As a multiplying factor, this needs to be done for several packages,
since often new versions of GLib, Pango and Gtk+ are released together.
Also, at any given time, there are usually at least two branches which
have to be maintained and released in parallel (for some periods three
branches, since embedded platforms still stick to Gtk+-2.6), similar
to the Linux kernel.
The Gtk+ project has seen periods with too infrequent releases in the
past, which imposed various problems in terms of users not receiving
(security) bug fixes early enough, and as a side effect this produced
many messy workarounds in third party code (which in turn tend to
aggravate backwards compatibility constraints for the Gtk+ project).

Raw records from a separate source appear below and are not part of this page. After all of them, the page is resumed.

According to r2SCAN, tetragonal Be3Fe [I4/mmm] has a largest local moment of 0.63 μB, a magnetization of 0.00 T and an energy advantage of parallel spin alignment over the best alternative arrangement of -4 meV per magnetic atom. According to TASK, orthorhombic LaI3 [Cmcm] has a theoretical energy difference ΔEg between the smallest direct and fundamental band gaps in TASK of 0.12 eV. At the r2SCAN level, monoclinic K3AgP2O8 [C2/m] shows a magnetic moment of 0.00 μB per atom. At the r2SCAN level, Rb2HfTeO6 [Fm-3m] shows an E_form of -2.19 eV/atom. According to r2SCAN+U, rhombohedral RuFeRa2O6 [R-3m] has a largest local moment of 3.98 μB, a magnetization of 0.00 T and an energy advantage of parallel spin alignment over the best alternative arrangement of -107 meV per magnetic atom. At the PBE0 level, orthorhombic BeP2O6 [Ibam] shows a theoretical band gap Eg of 8.48 eV. At the r2SCAN+U level, Cr-jarosite KCr3S2O14H6 shows a B0 of 58 GPa. At the r2SCAN level, monoclinic ScLiSiO4 [C2/m] shows a magnetic moment of 0.00 μB per atom. According to r2SCAN, Na3MgH5 [P4/mbm] has a ρ of 1.43 g/cm^3, an energy above the lowest-energy combination of other phases of 14 meV per atom and an E_coh of 2.13 eV/atom. According to r2SCAN, rhombohedral PbBa2TeO6 [R-3] has a magnetic moment of 0.00 μB per atom. At the r2SCAN+U level, triclinic Mo2FeMgO8 [P1] shows a theoretical band gap Eg of 1.17 eV. According to r2SCAN, Hf2IrGe [Pmc21] has a volume per atom of 18.5 Å^3/atom. At the r2SCAN+rVV10, Reuss's bound at 300 K level, cubic LiF [Fm-3m] shows a bulk modulus in the Reuss approximation at room temperature from the r2SCAN meta-GGA of 69 GPa. Measurements on it find a bulk modulus of 67 GPa (cubic, polycrystal, 293 K). At the r2SCAN level, tetragonal ZnCuRbS2 [I-4m2] shows a volume per atom of 21.0 Å^3/atom. According to G0W0@HSE06 (with r2SCAN's spin-orbit coupling added), PdBrCl [P21/c] (start: HSE06) has a minimum direct G0W0 band gap with spin-orbit coupling (HSE06 starting point) of 2.71 eV and an excess of the smallest direct quasiparticle bandgap over the fundamental one in one-shot GW from HSE06, with spin–orbit interaction of 0.08 eV. According to the Bethe-Salpeter equation (on r2SCAN's bands), hexagonal KSiBO4 [P63] (gap: HSE06) has a Bethe-Salpeter binding energy Eb of the first singlet exciton of 0.965 eV and an exciton singlet–triplet splitting of 108.9 meV. According to r2SCAN+rVV10, VPSe3 [R-3] (metal: Li, role: cathode) has an average discharge voltage to a 1.5 V cutoff vs. Li metal of 1.94 V, a lithium storage capacity with a lower cutoff voltage of 1.5 V of 504 mAh/g and a volumetric change when discharged against lithium to a 1.5 V cut-off of 68 %. According to r2SCAN, orthorhombic OsRe3ScSi2 [Amm2] has a magnetic moment of 0.00 μB per atom. According to a fit to the RPA's screening (on r2SCAN's bands), defect chalcopyrite Al2CdS4 [I-4] has an inverse screening length μ of 1.23 Å⁻¹. At the r2SCAN level, tetragonal FeLi4Sb2 [P-4m2] shows a volume per atom of 18.3 Å^3/atom. According to r2SCAN, NaGdSiS4 [Pnma] (remark: the magnetic order is undecided) has a largest local moment of 6.96 μB, a magnetization of 0.48 T and an energy advantage of parallel spin alignment over the best alternative arrangement of 0.0 meV per magnetic atom. At the r2SCAN level, triclinic Cu3P2O8 [P-1] shows a lower limit of the electrochemical stability window vs. Li of 3.29 V and a Li capacity of the first reduction step of 423 mAh/g. According to r2SCAN, monoclinic VFe4CoO8 [C2/m] has a volume per atom of 10.4 Å^3/atom. At the r2SCAN level, triclinic CuNa4F6 [P-1] shows a volume per atom of 13.1 Å^3/atom. According to r2SCAN, tetragonal LaCaF5 [P4/mmm] has a magnetic moment of 0.00 μB per atom. According to r2SCAN+U+rVV10, YMnO3 [Cc] has a largest local moment of 3.42 μB, a magnetization of 0.82 T, a Fermi-level spin polarization magnitude of 100 % and an energy advantage of parallel spin alignment over the best alternative arrangement of 58 meV per magnetic atom. In the lab, YMnO3 (hexagonal, P63cm) shows an ordered moment of 2.9 μB (for Mn, 30 K, neutron powder diffraction) and a saturation moment per atom of 0.04 μB (in a saturating field, average per Mn over oxygen-deficient strained film on Al2O3 with coexisting ferromagnetic and antiferromagnetic regions, SQUID magnetometry). At the r2SCAN level, orthorhombic Zr2Ca2SrO7 [Cmc21] shows a magnetic moment of 0.00 μB per atom. According to r2SCAN+rVV10, KBa2Ta3O10 [Amm2] has a ρ of 7.03 g/cm^3, an energy above the lowest-energy combination of other phases of 40 meV per atom and an E_coh of 6.89 eV/atom. At the r2SCAN+rVV10 level, orthorhombic ScCuKSe3 [Cmcm] shows a theoretical band gap Eg of 0.00 eV. At the r2SCAN+rVV10 level, monoclinic Ti2K6S9 [P2] shows an E_form of -1.37 eV/atom. According to DD-r2SCANH with spin-orbit coupling, orthorhombic GaTlO2 [P212121] has a theoretical band gap Eg of 4.13 eV. At the G0W0@HSE06 level, tetragonal CoSr2H5 [I4mm] (start: HSE06) shows a minimum direct G0W0 band gap (HSE06 starting point) of 1.55 eV and a G0W0 offset of the lowest direct gap above the band gap (HSE06 starting point) of 0.03 eV.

Computed values

1. OH* dissociation to H* and O* on the Cu(111) surface: harmonic transition-state theory on rev-vdW-DF2 (remark: this method missed its lab check on barriers) log10 of the forward rate constant in s⁻¹ (200 °C) -2.6, log10 of the forward rate constant in s⁻¹ (300 °C) 0.2, log10 of the forward rate constant in s⁻¹ (400 °C) 2.1, log10 of the backward rate constant in s⁻¹ (300 °C, per site at unit coverages) 4.7
2. surface step H2* + Cl* → HCl* + H* over Al/Co-terminated CoAl(110): harmonic transition-state theory on r2SCAN+rVV10//rev-vdW-DF2 (remark: the same calculation in rev-vdW-DF2 missed its lab check on barriers; only an estimate, as no saddle converged; the slab's lower magnetic state isn't used) log10 of the forward rate constant in s⁻¹ (200 °C, per site at unit coverages) -2.9, log10 of the forward rate constant in s⁻¹ (300 °C, per site at unit coverages) -0.7, log10 of the forward rate constant in s⁻¹ (400 °C, per site at unit coverages) 0.9, log10 of the backward rate constant in s⁻¹ (300 °C, per site at unit coverages) 6.3
3. reaction Si2H6* → 2 SiH3* on Si-terminated MnP-type RhSi(011) (axes b < a < c): harmonic transition-state theory on optB88-vdW//rev-vdW-DF2 (remark: the same calculation in rev-vdW-DF2 missed its lab check on barriers; the barrier may be far too high, as the path may not begin at the reactant's lowest pose; only an estimate, as no saddle converged) log10 of the forward rate constant in s⁻¹ (200 °C) 7.3, log10 of the forward rate constant in s⁻¹ (300 °C) 8.6, log10 of the forward rate constant in s⁻¹ (400 °C) 9.5, log10 of the backward rate constant in s⁻¹ (300 °C, per site at unit coverages) -3.6, log10 of the reaction probability per collision from the gas (300 °C) -2.1
4. reaction Ti(CH3CH(CH3)O)2* → Ti(CH3CH(CH3)O)* + CH3CH(CH3)O* on Al-terminated γ-TiAl(110): harmonic transition-state theory on optB88-vdW//rev-vdW-DF2 (remark: the same calculation in rev-vdW-DF2 missed its lab check on barriers) log10 of the forward rate constant in s⁻¹ (200 °C) -0.5, log10 of the forward rate constant in s⁻¹ (300 °C) 1.9, log10 of the forward rate constant in s⁻¹ (400 °C) 3.6, log10 of the backward rate constant in s⁻¹ (300 °C, per site at unit coverages) 8.8
5. reaction Ni(CO)4* → Ni(CO)3* + CO* on Al/Ni-terminated NiAl(110) precovered with 3.2 CH3 per nm², surface cell area 0.94 nm²: harmonic transition-state theory on rev-vdW-DF2 (remark: this method missed its lab check on clean surfaces' barriers; it may split as it lands; may be too fast, as any rise to the separated fragments isn't counted) log10 of the forward rate constant in s⁻¹ (200 °C) 11.6, log10 of the forward rate constant in s⁻¹ (300 °C) 11.8, log10 of the forward rate constant in s⁻¹ (400 °C) 11.9
6. elementary step H2O* + Cl* ⟶ HCl* + OH* on Ni-terminated δ-phase Ni2Si(100) (axes b < a < c): harmonic transition-state theory on r2SCAN+rVV10//rev-vdW-DF2 (remark: the same calculation in rev-vdW-DF2 missed its lab check on barriers; a lower minimum lies just before the saddle) log10 of the forward rate constant in s⁻¹ (200 °C, per site at unit coverages) 5.0, log10 of the forward rate constant in s⁻¹ (300 °C, per site at unit coverages) 6.2, log10 of the forward rate constant in s⁻¹ (400 °C, per site at unit coverages) 6.9
7. loss of one F atom from adsorbed SiF2N(CH3)2 to the surface, forming SiFN(CH3)2* and F*, on Si-terminated MoSi2(112) in the tetragonal phase: harmonic transition-state theory on r2SCAN+rVV10//rev-vdW-DF2 (remark: the same calculation in rev-vdW-DF2 missed its lab check on barriers) log10 of the forward rate constant in s⁻¹ (200 °C) 4.2, log10 of the forward rate constant in s⁻¹ (300 °C) 5.7, log10 of the forward rate constant in s⁻¹ (400 °C) 6.8
8. elementary step Al(C2H5)Br* + * → Al(C2H5)* + Br* on Al3Ta(110) with Al termination: harmonic transition-state theory on optB88-vdW//rev-vdW-DF2 (remark: the same calculation in rev-vdW-DF2 missed its lab check on barriers; the saddle has no imaginary mode on a rigid slab) log10 of the forward rate constant in s⁻¹ (200 °C) 8.4, log10 of the forward rate constant in s⁻¹ (300 °C) 9.1, log10 of the forward rate constant in s⁻¹ (400 °C) 9.7, log10 of the backward rate constant in s⁻¹ (300 °C, per site at unit coverages) 12.3
9. decomposition of chemisorbed or physisorbed CHOH to surface-bound HCO and H on N/Ti-terminated TiN(100): harmonic transition-state theory on RPBE//rev-vdW-DF2 log10 of the forward rate constant in s⁻¹ (200 °C) 8.0, log10 of the forward rate constant in s⁻¹ (300 °C) 8.8, log10 of the forward rate constant in s⁻¹ (400 °C) 9.4, log10 of the backward rate constant in s⁻¹ (300 °C, per site at unit coverages) 6.3
10. the reaction NbF5* + SiI3* → NbF4* + SiFI3* on Si-terminated NbSi2(10-12): harmonic transition-state theory on RPBE//rev-vdW-DF2 (remark: further bonds break past the saddle) log10 of the forward rate constant in s⁻¹ (200 °C, per site at unit coverages) 3.0, log10 of the forward rate constant in s⁻¹ (300 °C, per site at unit coverages) 4.5, log10 of the forward rate constant in s⁻¹ (400 °C, per site at unit coverages) 5.6, log10 of the backward rate constant in s⁻¹ (300 °C, per site at unit coverages) 0.1
11. cyclo[CH(SiH)CHCHCHCH](a) → cyclo[CH(Si)CHCHCHCH](a) + H(a) step on a TaSi2(10-12) slab with Si termination: harmonic transition-state theory on optB88-vdW//rev-vdW-DF2 (remark: the same calculation in rev-vdW-DF2 missed its lab check on barriers) log10 of the forward rate constant in s⁻¹ (200 °C) 12.9, log10 of the forward rate constant in s⁻¹ (300 °C) 12.9, log10 of the forward rate constant in s⁻¹ (400 °C) 13.0, log10 of the backward rate constant in s⁻¹ (300 °C, per site at unit coverages) 11.0
12. decomposition of surface-bound CHOH to surface-bound CH and OH on silicon-terminated Mo3Si(110): harmonic transition-state theory on RPBE//rev-vdW-DF2 log10 of the forward rate constant in s⁻¹ (200 °C) 9.6, log10 of the forward rate constant in s⁻¹ (300 °C) 10.3, log10 of the forward rate constant in s⁻¹ (400 °C) 10.8, log10 of the backward rate constant in s⁻¹ (300 °C, per site at unit coverages) -1.2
Simulation summary

Al1 Ga2 In1 O6 (P-3m1, #164) by HSE06 → calculated band gap 3.9 eV
LaAuSb$_{2}$ (No. 129) by LDA (remark: doubtful: it includes the strain energy of another functional's geometry) → formation energy -0.8 eV per atom
Sr$_{2}$Pt$_{5}$Zn$_{5}$ (No. 38) by AM05 → density of states within about 0.4 eV of the Fermi level 0.383 states/eV per atom
Sc$_{5}$GaN$_{6}$ (No. 10) by PBEsol → volume 11 Å³ per atom
zinc blende ZnS, biaxial ε$_{∥}$ = +2.4%, (001) plane by Stillinger-Weber (force field) → energy relative to the unstrained cell 5.820 meV/atom, mean in-plane stress, positive in tension 2.024 GPa
hexagonal close-packed osmium, +2% uniaxial deformation along [11$\bar{2}$0], cell otherwise fixed by LDA → density of states within about 0.2 eV of the Fermi level 0.579 states/eV per atom, mean Fermi velocity 7.928 10⁵ m/s, energy relative to the unstrained cell 12.31 meV/atom, uniaxial stress, positive in tension 14.71 GPa
indium bismuthide (InBi) (No. 129) by PET-MAD-S 1.6 (machine-learned potential) (remark: doubtful: it includes the strain energy of another functional's geometry) → formation energy 0.0 eV per atom
TiAgAl$_{2}$ (No. 123), under an applied pressure of 1.5 GPa by EAM (force field) (remark: doubtful: it relaxed to a cell whose proportions differ from the given one's by over 8%) → lowest optical phonon at the zone centre (negative if imaginary) 123.8 cm⁻¹
Fe$_{2}$NiB$_{3}$ (No. 63) by MACE-MPA-0 (machine-learned potential) → lowest optical phonon at the zone centre (negative if imaginary) 145.5 cm⁻¹
Sc3InAl4N8 (R-3m) by rev-vdW-DF2 → calculated band gap 1.4 eV
ordered Ta$_{0.5}$Nb$_{0.5}$N (No. 12) by r2SCAN → volume 11 Å³ per atom
PtSn2S6 (P-3m1) by r2SCAN → calculated smallest direct gap 1.683 eV
MnCoPtPd (No. 25), -1% [100] uniaxial strain by PBE → net magnetic moment 0.0 μB per atom
BeTeO$_{4}$ (No. 82), +5.4% [100]/[001] shear strain by PBEsol → static dielectric constant 6
WSi$_{2}$O$_{6}$ (No. 21) by PBE (remark: doubtful: the gap is so narrow that the bands may be inverted) → mean electron effective mass 1.43 electron masses
α-GeTe (R3m) by r2SCAN → lowest optical phonon at the zone centre (negative if imaginary) 104.3 cm⁻¹
Pd$_{4}$Pt$_{2}$Si$_{3}$ (No. 38) by LDA → density of states within about 0.2 eV of the Fermi level 0.189 states/eV per atom
Y$_{3}$GaN$_{4}$ (No. 156) by PBE (remark: without LO-TO splitting) → highest zone-center phonon frequency 592 cm⁻¹
AuIn$_{2}$Sn$_{2}$Sb (No. 160), biaxial ε$_{∥}$ = -1.2%, (0001) plane by rev-vdW-DF2 → volume 29 Å³ per atom
CSi$_{2}$O$_{6}$ (No. 5) by SevenNet-l3i5 (machine-learned potential) → shear modulus (Hill average) 60.57 GPa, Young's modulus (Hill average) 142.1 GPa
ordered InSb$_{0.5}$P$_{0.5}$ (No. 115) by PBE → bulk modulus 46 GPa
CoCrS2Br2, sheet by PET-OMat-S (machine-learned potential) → formation energy -0.6 eV per atom
Zr$_{4}$AlN$_{3}$ (No. 194) by PBE (remark: without LO-TO splitting) → highest zone-center phonon frequency 517 cm⁻¹
Ni$_{3}$AgIn$_{2}$ (No. 107) by r2SCAN → density of states within about 0.2 eV of the Fermi level 0.606 states/eV per atom
Bi1 Ge1 Sb1 Te4 (#119) by PBE → formation energy 0.0 eV per atom
PbSi$_{3}$C$_{4}$ (No. 156) by PBEsol → formation energy 0.4 eV per atom
FePtNi$_{6}$ (No. 123), +3.38% [100]/[001] shear strain by PBEsol → density of states within about 0.2 eV of the Fermi level 1.226 states/eV per atom, spin polarisation near the Fermi level -61.65 %, largest spin moment on one atom 2.794 μB, energy relative to the unstrained cell 5.525 meV/atom, shear stress 4.733 GPa
cubic Laves phase HfCo$_{2}$ by r2SCAN → net magnetic moment 0.7 μB per atom
Mo$_{2}$Sn$_{3}$S$_{10}$ (No. 12), +2.4% [010] uniaxial strain by rev-vdW-DF2 → calculated band gap 0.0 eV
half-Heusler ScAuSn, +3% uniaxial deformation along [001], cell otherwise fixed by PBE (remark: doubtful: the gap is so narrow that the bands may be crossed or inverted) → calculated band gap 0.1 eV
Ga$_{2}$B$_{2}$AsPSb$_{2}$ (No. 6) by PET-OMat-S+D3(BJ) (machine-learned potential) → lowest optical phonon at the zone centre (negative if imaginary) 49.89 cm⁻¹
PbGe5C2 (P3m1), at 16 GPa by SCAN (remark: doubtful: the k-mesh, or the interpolation on it, may be too coarse) → density of states within about 0.2 eV of the Fermi level 0.251 states/eV per atom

First-principles data

We ran RPBE//rev-vdW-DF2 on the surface reaction MoF5_ads → MoF4_ads + F_ads on single-crystal Mo(111) (remark: it probably has a faster way to split; no saddle, as the path falls straight to the products; a reactant or product has no intact minimum; further bonds break past the saddle) and found that its energy of the proposed path's top above the adsorbed reactant is 0.15 eV and its energy of the proposed path's top relative to the gas-phase reactant is -3.31 eV.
{"formula": "free-standing (111) slab of monoclinic (P21/c) HfO2 with 5 cation layers", "case": "2 O per face in a 49 Å² surface unit cell, each replaced with 2 F", "xc": "r2SCAN+rVV10", "remark": "not checked against measurements", "average cation Bader charge in cation layer 1 from the surface (averaged over both surfaces) [e]": 2.68, "average cation Bader charge in cation layer 2 from the surface (averaged over both surfaces) [e]": 2.65, "average cation Bader charge in cation layer 3 from the surface (averaged over both surfaces) [e]": 2.65}
{"formula": "polar o-phase (Pca21) ZrO2 (111) film with 5 layers of metal ions and vacuum on both sides", "case": "top and bottom surfaces each losing 4 O per 46 Å² cell and gaining 2 F per O lost, polar direction c", "xc": "r2SCAN+rVV10", "remark": "not checked against measurements", "⟨q_Bader⟩ of cations in cation layer 1 (numbered from the surface that P points to) [e]": 2.74, "⟨q_Bader⟩ of cations in cation layer 2 (numbered from the surface that P points to) [e]": 2.68, "⟨q_Bader⟩ of cations in cation layer 3 (numbered from the surface that P points to) [e]": 2.68, "⟨q_Bader⟩ of cations in cation layer 4 (numbered from the surface that P points to) [e]": 2.69, "⟨q_Bader⟩ of cations in cation layer 5 (numbered from the surface that P points to) [e]": 2.76}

In particular the Gtk+-2.6 branch used on many embedded devices gets
almost no attention from upstream these days.
2. Communication tasks
It usually comes as a surprise upon reflection about how large the amount
of time is an experienced maintainer has to spend on pure communication
tasks. Especially with successful open source projects that have large
user bases, many communication forums tend to evolve, such as large
Bugzilla databases, IRC channels, web forums and mailing lists.
Gtk+ makes no exception in that regard, and while the bigger part of
such forums or mailing lists are specifically dedicated to non developer
discussions, or development subjects that do not directly affect project
maintenance, participation in the remaining core development forums is
crucial and more often than not it greatly exceeds time spent on actual
coding. However, naturally such exercises involve a lot of indirect
programming work, such as analyzing Bugzilla traces and scenario
descriptions, analyzing programming code and providing detailed reviews
of patch or design submissions.
What adds up to this is then a significant number of related forums
that also need monitoring to some extend, for Gtk+ specifically these
are for instance various Gnome core developer forums, the
window manager specification list, usability list, accessibility list
and others.
3. General bug report handling and regressions
The more exposure a software project gets, the greater is the number of
bugs that are reported against the code base. Due to the limited amount
of maintenance resources available for Gtk+ over the years, the number
of bugs has been steadily increasing, because the rate of incoming
reports has most often been higher than the rate at which bug reports
could be fixed and closed.
Aside from producing a sometimes frustrating and unproductive atmosphere
on the core developer and user sides of the project, this situation also
tends to render outside submissions useless, because patches can become
outdated before a core developer gets around to handle them, or because
contributors fail to be available several years after a patch or report
has been submitted.
In some cases, such delayed bug reports concern hard regressions, where
newer releases break established functionality and subsequent releases
maintain the breakage. It is very important to have the required
resources available to fix such regressions, in order to avoid putting
long term investments from all involved parties at risk.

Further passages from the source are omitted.